Oracle8i SQL Reference Release 2 (8.1.6) A76989-01 |
|
Functions, 75 of 121
The linear regression functions are:
For information on syntax and semantics, see "Analytic Functions".
The linear regression functions fit an ordinary-least-squares regression line to a set of number pairs. You can use them as both aggregate and analytic functions.
Oracle applies the function to the set of (expr1, expr2) pairs after eliminating all pairs for which either expr1 or expr2 is null. Oracle computes all the regression functions simultaneously during a single pass through the data.
expr1 is interpreted as a value of the dependent variable (a "y value"), and expr2 is interpreted as a value of the independent variable (an "x value"). Both expressions must be numbers.

» **Description of the task**:
Using the excerpt on Oracle linear regression functions, answer the following:
(a) What kind of regression line do the functions fit to a set of number pairs?
(b) Which pairs are eliminated before Oracle applies the function?
(c) As a value of which variable is expr2 interpreted?

» **Entries supplied**:
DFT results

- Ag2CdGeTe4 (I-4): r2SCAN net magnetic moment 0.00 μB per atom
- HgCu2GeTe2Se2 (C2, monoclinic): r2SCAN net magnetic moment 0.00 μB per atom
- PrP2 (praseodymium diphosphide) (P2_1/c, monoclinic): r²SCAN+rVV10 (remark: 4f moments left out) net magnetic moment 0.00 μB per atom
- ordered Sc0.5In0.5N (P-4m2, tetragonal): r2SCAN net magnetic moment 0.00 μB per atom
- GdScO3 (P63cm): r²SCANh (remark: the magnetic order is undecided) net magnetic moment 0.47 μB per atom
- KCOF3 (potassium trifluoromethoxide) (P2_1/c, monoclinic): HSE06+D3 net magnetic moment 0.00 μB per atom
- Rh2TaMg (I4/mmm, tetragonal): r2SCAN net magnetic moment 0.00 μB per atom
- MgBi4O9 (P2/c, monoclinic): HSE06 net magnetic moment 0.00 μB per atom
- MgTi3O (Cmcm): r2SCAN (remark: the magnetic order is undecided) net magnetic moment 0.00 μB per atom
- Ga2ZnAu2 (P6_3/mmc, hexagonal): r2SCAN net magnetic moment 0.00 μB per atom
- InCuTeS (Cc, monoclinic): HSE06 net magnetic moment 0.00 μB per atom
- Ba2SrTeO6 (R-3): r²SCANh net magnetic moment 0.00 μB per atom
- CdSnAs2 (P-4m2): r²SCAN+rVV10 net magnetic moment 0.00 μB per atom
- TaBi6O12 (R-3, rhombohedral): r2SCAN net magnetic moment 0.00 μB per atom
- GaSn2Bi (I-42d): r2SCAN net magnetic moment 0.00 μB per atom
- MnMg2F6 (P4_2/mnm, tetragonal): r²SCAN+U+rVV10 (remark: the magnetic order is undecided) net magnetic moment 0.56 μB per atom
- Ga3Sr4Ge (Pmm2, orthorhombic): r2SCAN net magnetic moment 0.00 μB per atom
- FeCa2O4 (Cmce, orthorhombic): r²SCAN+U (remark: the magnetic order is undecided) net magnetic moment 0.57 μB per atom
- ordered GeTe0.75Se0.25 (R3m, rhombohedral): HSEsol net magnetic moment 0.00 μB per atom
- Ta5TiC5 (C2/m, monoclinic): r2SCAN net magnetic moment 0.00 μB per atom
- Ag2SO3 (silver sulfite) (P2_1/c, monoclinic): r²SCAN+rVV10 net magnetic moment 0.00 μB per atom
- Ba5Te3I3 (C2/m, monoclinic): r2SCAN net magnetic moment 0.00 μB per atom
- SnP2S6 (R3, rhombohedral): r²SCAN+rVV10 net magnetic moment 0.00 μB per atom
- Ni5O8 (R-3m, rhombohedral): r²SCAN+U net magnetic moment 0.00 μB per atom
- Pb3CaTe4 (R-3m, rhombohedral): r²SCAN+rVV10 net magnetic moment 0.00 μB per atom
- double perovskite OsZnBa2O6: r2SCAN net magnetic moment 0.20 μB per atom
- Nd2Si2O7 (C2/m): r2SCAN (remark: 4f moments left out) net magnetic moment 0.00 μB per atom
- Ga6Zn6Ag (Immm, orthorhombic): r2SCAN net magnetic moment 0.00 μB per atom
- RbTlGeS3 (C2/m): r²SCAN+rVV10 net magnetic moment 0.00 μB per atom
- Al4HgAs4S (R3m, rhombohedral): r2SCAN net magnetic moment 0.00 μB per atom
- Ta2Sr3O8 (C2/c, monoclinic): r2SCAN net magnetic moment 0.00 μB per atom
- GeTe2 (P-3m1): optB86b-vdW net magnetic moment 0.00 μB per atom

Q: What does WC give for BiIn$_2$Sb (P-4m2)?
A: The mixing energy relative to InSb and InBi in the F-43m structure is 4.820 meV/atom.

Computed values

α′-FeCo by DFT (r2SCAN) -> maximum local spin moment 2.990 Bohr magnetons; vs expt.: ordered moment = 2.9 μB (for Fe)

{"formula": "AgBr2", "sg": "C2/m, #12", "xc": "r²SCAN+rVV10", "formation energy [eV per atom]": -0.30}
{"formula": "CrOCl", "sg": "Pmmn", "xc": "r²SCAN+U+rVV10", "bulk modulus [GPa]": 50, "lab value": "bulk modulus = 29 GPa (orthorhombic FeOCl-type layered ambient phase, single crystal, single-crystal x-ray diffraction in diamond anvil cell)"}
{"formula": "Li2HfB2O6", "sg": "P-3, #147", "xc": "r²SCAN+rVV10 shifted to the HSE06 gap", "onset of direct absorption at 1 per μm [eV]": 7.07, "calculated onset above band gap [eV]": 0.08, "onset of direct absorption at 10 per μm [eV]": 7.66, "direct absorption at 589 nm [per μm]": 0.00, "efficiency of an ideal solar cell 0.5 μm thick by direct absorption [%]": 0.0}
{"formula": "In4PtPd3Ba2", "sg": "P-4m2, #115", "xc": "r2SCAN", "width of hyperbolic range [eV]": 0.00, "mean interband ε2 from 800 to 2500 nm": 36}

» **Exercise response**:
(a) An ordinary-least-squares regression line.
(b) All pairs for which either expr1 or expr2 is null.
(c) The independent variable (an "x value").